To me, wanting to read this story is not inherently more fantasy-seeking, or retrograde, or whatever other pejorative term you want to apply, than reading speculative fiction set in a future world. Or reading a police procedural. Clearly, however, many non-romance-readers disagree with me.
They disagree because of what I’ve called the social construction of romance reading, which conflates reading for pleasure, reading about a fantasy world, and reading about outcomes that some people consider backward-looking. More often than not, in a mainstream romance, the woman is made whole by the love of a man, while the man is not always made whole in the same way (although he is usually improved by the HEA). For example, think of the novels in which a woman gives up her dream job because having a husband and family (which she may not have been shown to aspire to before) will make her happier. Not surprisingly, given the genre’s focus, the romance novel usually privileges romantic love over all other forms of love, and with its frequent baby epilogues, it makes romantic love the temporal precondition for maternal and familial love. A single mother in a a genre romance is by definition not a happy person. Authors are increasingly playing with and subverting these standards, but the majority of novels continue to reflect them.
Consider, by contrast, the mystery and crime genre, which is centrally about justice. A mystery doesn’t necessarily end happily, because the effects of the crime cannot be undone. But the criminal is usually found, and even if s/he is not brought to justice, those affected by the crime have some kind of closure. There are exceptions, but these number in the dozens at most, out of the millions of mysteries written.
Thus, with murder mysteries the escape is from injustice in the real world to justice in the fantasy world of the novel (and similarly with Westerns, the good guys win and the bad guys are vanquished). This is honorable and understandable to observers. With romance, however, the ending provides an escape from egalitarian or complementary responsibilities and opportunities in favor of a solution that is not universally endorsed in the real world (a woman finding ultimate fulfillment in the love of the right man). That makes it suspect to the same observers.
If we stop and think about it, this differential attitude toward escapist romantic fiction and escapist mystery fiction is kind of ridiculous. There cannot be very many people who are certain they want to live their lives without romantic love, so reading about consummated romantic love is basically reading about the realization of a universal desire. Mysteries, on the other hand, are about finding a measure of peace and closure after a horrible act. Even the coziest mystery has a depressing element to it.
I’ll end with one last comparison. Romance readers are frequently called voracious, and it’s true, we read a lot of books. But when you consider volume in terms of words read rather than books consumed, are we really that different from other devoted genre fiction readers?
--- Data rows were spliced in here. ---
With GGA-PBEsol, we obtain for Zr2Ta2CoIrSi4 (space group C222) a volume per atom of 15.9 A^3/atom.
Calculations on Si3Ge2Sn (space group I-4m2) (at 3 GPa) with r2SCAN+rVV10 yield a volume per atom of 22.2 A^3/atom.
With PET-OMat-S (machine-learned potential), we obtain for intermetallic ZrAgZn2 (space group Fm-3m) a volume per atom of 17.0 A^3/atom.
With PET-OMat-S (machine-learned potential), we obtain for intermetallic Ti2Ni5Pd (space group I4/mmm) a volume per atom of 12.3 A^3/atom.
Calculations on ordered Sr2Zn0.5Cd0.5PAs (space group Pm) with HSE yield a volume per atom of 29.1 A^3/atom.
Calculations on Sr2CaPbTe4 (strontium calcium lead telluride) (space group P2/m) with r²SCAN yield a volume per atom of 35.8 A^3/atom.
Calculations on Li2ScBS4 (space group I-4) with HSE yield a volume per atom of 18.9 A^3/atom.
With rVV10, we obtain for ordered HfS0.75Se0.75Te0.5 (space group P3m1) a volume per atom of 26.2 A^3/atom.
Calculations on MoZn3 (space group Pmm2) with PET-OMAD-S (machine-learned potential) yield a volume per atom of 14.3 A^3/atom.
With HSE, we obtain for Cs2SnCl2I2 (space group I4/mmm) a volume per atom of 43.9 A^3/atom.
With HSE, we obtain for ordered In0.5Al0.5As0.25Sb0.75 (space group Pmm2) a volume per atom of 30.3 A^3/atom.
With r2SCAN+D3(BJ)-ATM, we obtain for BaLu2O4 (barium lutetium oxide) (space group Fd-3m) a volume per atom of 16.6 A^3/atom.
With AM05, we obtain for PbSiCSn (space group R3m) a volume per atom of 21.6 A^3/atom.
Calculations on intermetallic LiNbIrTl (space group F-43m) with r²SCAN yield a volume per atom of 16.2 A^3/atom.
Calculations on VMoN2 (space group P312) with HSE yield a volume per atom of 9.1 A^3/atom.
Calculations on ScAlN2 (space group R-3m) with GGA-PBEsol yield a volume per atom of 9.7 A^3/atom.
crystal & space group & system & theory & remark & result \\
\hline
ordered AlP0.5As0.5 & #6 & [010] axis strained by +1.6%, remaining dimensions unchanged & GFN1-xTB (tight binding) & - & energy relative to the unstrained cell 1.991 meV/atom; uniaxial stress, positive in tension 1.824 GPa \\
carbon (C) & #227 & ε_biax = +3% in the (110) plane, all other strains zero & PBEsol+D3(BJ) & - & energy relative to the unstrained cell 36.37 meV/atom; mean in-plane stress, positive in tension 33.91 GPa \\
PdCo & #166 & ε_biax = -2.25% in the (0001) plane, all other strains zero & MACE-MPA-0 (machine-learned potential) & not the ground state & energy relative to the unstrained cell 20.04 meV/atom; mean in-plane stress, positive in tension -11.39 GPa \\
ordered InP0.2As0.8 & #119 & ε_[110] = -1.5%, uniaxial & GFN1-xTB (tight binding) & - & energy relative to the unstrained cell 0.569 meV/atom; uniaxial stress, positive in tension -0.411 GPa \\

{"compound": "tetragonal FrLiZnPo2", "space_group": "I-4m2", "method": "DFT-HSE06", "formation energy [eV per atom]": -0.84}
{"compound": "tetragonal Ti2Ge", "space_group": "I4/mmm", "system": "substitutional lead on the germanium site (Pb_Ge), 1-in-10 replacement", "method": "DFT-r2SCAN", "substitution energy [eV]": 1.85}
{"compound": "monoclinic TaNbP2", "space_group": "Pc", "system": "substitutional oxygen on the phosphorus site (O_P) (next to 1 Nb and 5 Ta), 1-in-16 replacement", "method": "DFT-PBEsol", "theoretical gap between filled and empty levels [eV]": 0.000}
{"compound": "trigonal Zr3TiAs4", "space_group": "P3m1", "system": "neutral arsenic-site vacancy (V_As) (site 2 of 4), 32 atoms per supercell, pure elements as reference", "method": "MACE-MPA-0 (machine-learned potential)", "formation energy [eV]": 3.62}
Calculated properties

Compound, Space group, Case, Functional, Result
Sc5SiSe4, -, "film with its surfaces parallel to the (100) planes, ~9 Å thick ({310} of the parent cubic lattice), outermost Se replaced by Te", SG4, density of electronic states g(E) within roughly 0.2 eV on either side of the Fermi level 0.478 states/eV per atom
rhombohedral Cu2SnBr6, R-3, "freestanding sheet, 2 monolayers", r2SCAN+D3(BJ), cleavage energy Ecl 0.3 J/m^2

Game of Thrones is about 300k words. Lonesome Dove is 365k. So I can read GOT, Lonesome Dove or six or seven Harlequin romances in about the same amount of time. I’ve read all three in single stretches. People don’t say about the first two, why did you waste your weekend reading such a long book? But they do want to know why I read seven Harlequins over a weekend. Lonesome Dove is incredibly immersive and escapist. But it’s general fiction and therefore considered to be an excellent way to spend a weekend. Seven Harlequins? One after the other? Something must be wrong with me.